I want to see $10,000 ETH, but only after the network moves to Proof-of-Stake. If it happens while Ethereum is still on the Proof-of-Work algorithm, it may put the network in danger since the vast majority of its users will be priced out. I’m concerned that this may happen, and here’s why.

ETH burning stats. Source: Watch the Burn.

The long-awaited EIP-1559 proposal introduced a mechanism where part of each transaction’s fee gets burned. At the current rate, ETH gets burned much faster than it gets produced. Note the “Net Reduction” metric—that’s for how much the burning rate is higher than the mining rate.

When ETH goes up, it attracts speculators who don’t necessarily use the network. They trade on centralized exchanges and don’t suffer from high transaction fees. But, at the same time, they reduce the number of tokens in circulation by simply holding them, which adds to further price growth.

High burning rate plus speculation create conditions in which ETH may go up to $10,000, making Ethereum accessible to only a handful of whales. This will give an upper hand to Ethereum killers. Not gonna lie; in such a case, I will move from Ethereum for at least until the transition to PoS happens or the price drops to some reasonable levels.

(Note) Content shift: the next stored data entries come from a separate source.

Simulation summary

compound  symmetry  system  experiment  functional  computed band gap [eV]
YZnIn5  P4/mmm, #123  -  -  r²SCAN+SOC  0.00
ordered Hf0.5Zr0.5Mn2  F-43m, #216  -  -  TM  0.00
β-Si3N4  -  uniaxial strain ε = -1.5% along [11-20]  unstrained Si3N4 (amorphous): band gap = 5.0 eV (298 K)  HSE06  5.71
CoAsO4  C2/m  -  -  PBEsol0  4.90
MgZnSi2SbP3  P1, #1  -  -  HISS  1.88
C49 ZrSi2  -  -2% (001) biaxial strain  unstrained ZrSi2 (Cmcm): band gap = 0 eV (metallic, no gap)  HSE06  0.00
ordered CdS0.2Te0.8  I-4, #82  strained +1.12% in shear between [001] and [110]  -  HSE06  1.51
Pb3Zn2Te5  R3m, #160  -  -  HISS+SOC  0.95
PbZn2CdSe2Te2  Cm  -  -  OFR2  1.10
LaPtAs  I41md, #109  -1.5% (110) biaxial strain  -  HSE06  0.00
Y2Zr2PbSb  Imma, #74  -  -  HSE06  0.00
MgBeHg2S4  I-42m, #121  -  -  HSE06  2.12
Sr2Mg3O5  Immm, #71  uniaxially strained by +1.6% along [001], zero transverse strain  -  HISS  4.18
cubic diamond (C)  -  strained +1.12% in shear between [001] and [110]  unstrained C (diamond, Fd-3m): band gap = 5.5 eV (bulk)  LDA  4.15
CaSrF2  R-3m  -  -  sX-LDA  0.00
La2NCl  R-3m, #166  -  -  HSE03+SOC  0.00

As of now, Ethereum developers are on track to make the transition happen. But, even Vitalik Buterin stated that it’s more realistic to expect it to happen at the beginning of 2022. Hence, there may be a window of opportunity for Ethereum Killers to shine at the end of the year.

Wrapping this up, while I still believe in Ethereum, I think you should take a closer look at its competitors over the coming weeks. Fortunately, we have Full Digital Asset Reports on all major Layer-1 blockchains.

SIMETRI Portfolio–Slowly Taking Off

Over the past weeks, altcoins have been showing pretty good performance. However, that’s mostly applicable to large caps. I don’t think we reached the stage when the market’s participants move up the risk curve and start actively playing with mid-to-low caps.

While our safer Picks like Arweave, Terra, and Sushi are doing relatively well, the projects with smaller caps like Karura and Gelato remain near their entry points. I expect that to change closer to the year’s end.